Despite her U.S. citizenship, Okonjo-Iweala appears to have the support of all of the 164-nation WTO members except for the United States.

She spent 25 years with the Washington-based World Bank, where she rose to the No. 2 position of managing director, and served two terms as Nigeria’s finance minister and one term as its foreign minister, the first woman to hold those posts.

'Best poised' for consensus

One of the two candidates will become the first woman to serve as WTO's director-general. The position has been vacant since the end of August, when Roberto Azevêdo of Brazil stepped down due to a “personal decision” to leave the job a year earlier than planned.

Diplomats to the WTO usually select the global organization's leader by consensus, which means that any one nation can obstruct the process. The U.S. position on Azevêdo's successor could change if Republican President Donald Trump loses his re-election bid on November 3 to Democratic former Vice President Joe Biden.

After several weeks of consultations, David Walker, chair of WTO’s highest decision-making body, the General Council, and two other WTO ambassadors in charge of the selection process concluded that Okonjo-Iweala was "the candidate best poised to attain consensus," the WTO said in a statement, adding that the U.S. alone had "challenged" the WTO's assessment of who should be the frontrunner in the race.
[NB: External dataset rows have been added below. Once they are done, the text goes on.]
| Crystal | Space group | Case | Theory | Result |
|---|---|---|---|---|
| rhombohedral Ca$_4$Zn$_2$Al | R$\bar{3}$m, #166 | - | BLYP | DOS within ~0.4 eV of E$_F$ 0.685 states/eV per atom |
| trigonal Sr$_3$Ti$_2$AlO$_9$ | P$\bar{3}$m1, #164 | - | HISS | DOS within ~0.4 eV of E$_F$ 0.299 states/eV per atom |
| orthorhombic USSe | Pnma, #62 | - | r2SCAN+SOC | DOS within ~0.4 eV of E$_F$ 0.732 states/eV per atom; largest on-site spin moment 1.993 μB; maximum on-site orbital magnetic moment (absolute value) 1.240 μB |
| tetragonal CoNi$_8$ | I4/mmm, #139 | Ag-for-Ni substitution (next to 1 Co and 11 Ni), 1 of 24 replaced | DFT (PBEsol) | DOS within ~0.4 eV of E$_F$ 1.377 states/eV per atom; spin polarization around the Fermi energy -67.88 %; total spin magnetic moment of the cell 18.94 μB; largest on-site spin moment 1.801 μB |
| tetragonal MgRh$_4$Ge$_6$ | I$\bar{4}$2m, #121 | neutral N at an interstitial site, supercell of 33 atoms | rVV10 | DOS within ~0.4 eV of E$_F$ 0.245 states/eV per atom |
| trigonal NbMo$_3$Se$_6$Te$_2$ | P3m1, #156 | - | MS-B86bl | DOS within ~0.4 eV of E$_F$ 0.263 states/eV per atom |
| ZrRhCuSi2 | I-4m2 | - | HISS | DOS within ~0.4 eV of E$_F$ 0.338 states/eV per atom |
| Fe3NiB2 | Fmm2 | - | DFT (PBEsol) | DOS within ~0.4 eV of E$_F$ 0.773 states/eV per atom; spin polarization around the Fermi energy -22.17 %; largest on-site spin moment 2.008 μB |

At the r2SCAN meta-GGA level, SrAs (No. 189) shows a formation energy of -1.29 eV per atom. As measured, GaSe (P-6m2) has a formation enthalpy of -159 kJ/mol (298 K). At the vdW-DF-cx level, 2H epsilon-gallium selenide shows a formation energy of -0.55 eV per atom.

Computed values

| crystal | symmetry | system | functional | result |
|---|---|---|---|---|
| YPd2Bi | #225 | compare: mixture | BEEF-vdW | DFT formation energy E_form (BEEF-vdW) -0.745 eV atom⁻¹; formation energy uncertainty from the BEEF-vdW ensemble 0.086 eV atom⁻¹; spread of ΔE = E − E(competing-phase mixture) 55 meV per atom; share of ensemble functionals that energetically favor it over the mixture of competing phases 24 % |
| Rh7Ga8 | #221 | compare: mixture | BEEF-vdW | DFT formation energy E_form (BEEF-vdW) -0.601 eV atom⁻¹; formation energy uncertainty from the BEEF-vdW ensemble 0.115 eV atom⁻¹; spread of ΔE = E − E(competing-phase mixture) 12 meV per atom; share of ensemble functionals that energetically favor it over the mixture of competing phases 1 % |
| Pt2CuAl | Fm-3m | compare: structure | BEEF-vdW | DFT formation energy E_form (BEEF-vdW) -0.646 eV atom⁻¹; formation energy uncertainty from the BEEF-vdW ensemble 0.062 eV atom⁻¹; σ(ΔE) relative to the lower-energy polymorph reported in its trial 14 meV per atom; ensemble probability of a negative energy relative to the trial's reported lower-energy structure 0.0 % |
| CmNiSi3 | #107 | compare: structure | BEEF-vdW | DFT formation energy E_form (BEEF-vdW) -0.543 eV atom⁻¹; formation energy uncertainty from the BEEF-vdW ensemble 0.185 eV atom⁻¹; σ(ΔE) relative to the lower-energy polymorph reported in its trial 43 meV per atom; ensemble probability of a negative energy relative to the trial's reported lower-energy structure 34 % |
| BaPt3 | #166 | compare: mixture | BEEF-vdW | DFT formation energy E_form (BEEF-vdW) -0.649 eV atom⁻¹; formation energy uncertainty from the BEEF-vdW ensemble 0.152 eV atom⁻¹; spread of ΔE = E − E(competing-phase mixture) 48 meV per atom; share of ensemble functionals that energetically favor it over the mixture of competing phases 29 % |
| TcPt3B | #164 | compare: mixture | BEEF-vdW | DFT formation energy E_form (BEEF-vdW) -0.170 eV atom⁻¹; formation energy uncertainty from the BEEF-vdW ensemble 0.031 eV atom⁻¹; spread of ΔE = E − E(competing-phase mixture) 44 meV per atom; share of ensemble functionals that energetically favor it over the mixture of competing phases 12 % |
| AcCuC | #12 | compare: mixture | BEEF-vdW | DFT formation energy E_form (BEEF-vdW) -0.161 eV atom⁻¹; formation energy uncertainty from the BEEF-vdW ensemble 0.124 eV atom⁻¹; spread of ΔE = E − E(competing-phase mixture) 11 meV per atom; share of ensemble functionals that energetically favor it over the mixture of competing phases 0.0 % |
| Ba4Al5 | #164 | compare: structure | BEEF-vdW | DFT formation energy E_form (BEEF-vdW) -0.216 eV atom⁻¹; formation energy uncertainty from the BEEF-vdW ensemble 0.118 eV atom⁻¹; σ(ΔE) relative to the lower-energy polymorph reported in its trial 8 meV per atom; ensemble probability of a negative energy relative to the trial's reported lower-energy structure 0.0 % |
| LaRhBi | #62 | compare: mixture | BEEF-vdW | DFT formation energy E_form (BEEF-vdW) -0.749 eV atom⁻¹; formation energy uncertainty from the BEEF-vdW ensemble 0.125 eV atom⁻¹; spread of ΔE = E − E(competing-phase mixture) 62 meV per atom; share of ensemble functionals that energetically favor it over the mixture of competing phases 41 % |
| CaRhSi | #129 | compare: mixture | BEEF-vdW | DFT formation energy E_form (BEEF-vdW) -0.796 eV atom⁻¹; formation energy uncertainty from the BEEF-vdW ensemble 0.078 eV atom⁻¹; spread of ΔE = E − E(competing-phase mixture) 30 meV per atom; share of ensemble functionals that energetically favor it over the mixture of competing phases 32 % |
| W12ZnC11 | P-6m2 | compare: mixture | BEEF-vdW | DFT formation energy E_form (BEEF-vdW) -0.083 eV atom⁻¹; formation energy uncertainty from the BEEF-vdW ensemble 0.145 eV atom⁻¹; spread of ΔE = E − E(competing-phase mixture) 4 meV per atom; share of ensemble functionals that energetically favor it over the mixture of competing phases 0.0 % |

Walker, a career diplomat who is New Zealand’s ambassador to the WTO, disputed the U.S. assessment of Okonjo-Iweala.

“She clearly carried the largest support by members in the final round and she clearly enjoyed broad support from members from all levels of development and all geographic regions and has done so throughout the process," he said.

As a result, said Walker, Okonjo-Iweala is the recommended candidate to the General Council for appointment as director-general until August 31, 2024. He called another meeting on the selection for November 9, six days after the U.S. election.